The US financial markets have more experience of robo-advice. The market was created by innovative tech start-ups offering low cost asset management via a purely digital interface. The banking sector quickly followed suit – giants such as Charles Schwab, BMO, and Vanguard all acquiring online portfolio management systems in 2015. But rather than encouraging more people to invest, the solutions became commoditized as existing investors adopted them to reduce their annual management charges. In other words, rather than creating a new market, an existing one was cannibalized.
Research carried out in June 2016 by GfK in the US indicates that only 4% of respondents would consider robo-advice for investments. Trusting the advice of a computer is by far the biggest barrier for 90% of respondents. Almost two thirds (63%) of respondents agree that “it would be important to have someone to call on the phone for guidance” when considering to adopt robo-advice. Increasingly, providers such as asset manager Vanguard and Invesco Perpetual are moving to “bionic” advice, where robo-advice is combined with a human touch.

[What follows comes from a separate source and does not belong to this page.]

Calculated properties

HfW2O8 [P-3m1] by r²SCAN+D3(BJ) => calculated band gap 4.2 eV
Si2CGe [Cm], -1.5% biaxial strain in the (001) plane by PET-OMat-S (machine-learned potential) => volume 15 Å³ per atom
With rev-vdW-DF2, we obtain for S3Se3SnW2 (Cm, no. 8) (remark: doubtful: it includes the strain energy of another functional's geometry) an E_form of -0.40 eV/atom.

This clearly begs the question, if robo-investments do not serve to attract new investors to a market, can they fill the UK advice gap? Our research suggests that when the mass market group is deprived of a sales person to steer them through their investment decision, they stop buying investments and insurance. And innovative financial services brands are coming to the same view point as GfK. Top ten building society Nationwide is actively engaging with the FCA innovation hub, and is now piloting an in-branch automated service that is assisted by financial planning managers and branch staff.
There remains one major and crucial challenge – stimulating demand. Robo-advice or bionic solutions can certainly deliver low cost solutions to would-be customers, but they won’t create demand. That is the next hurdle to jump.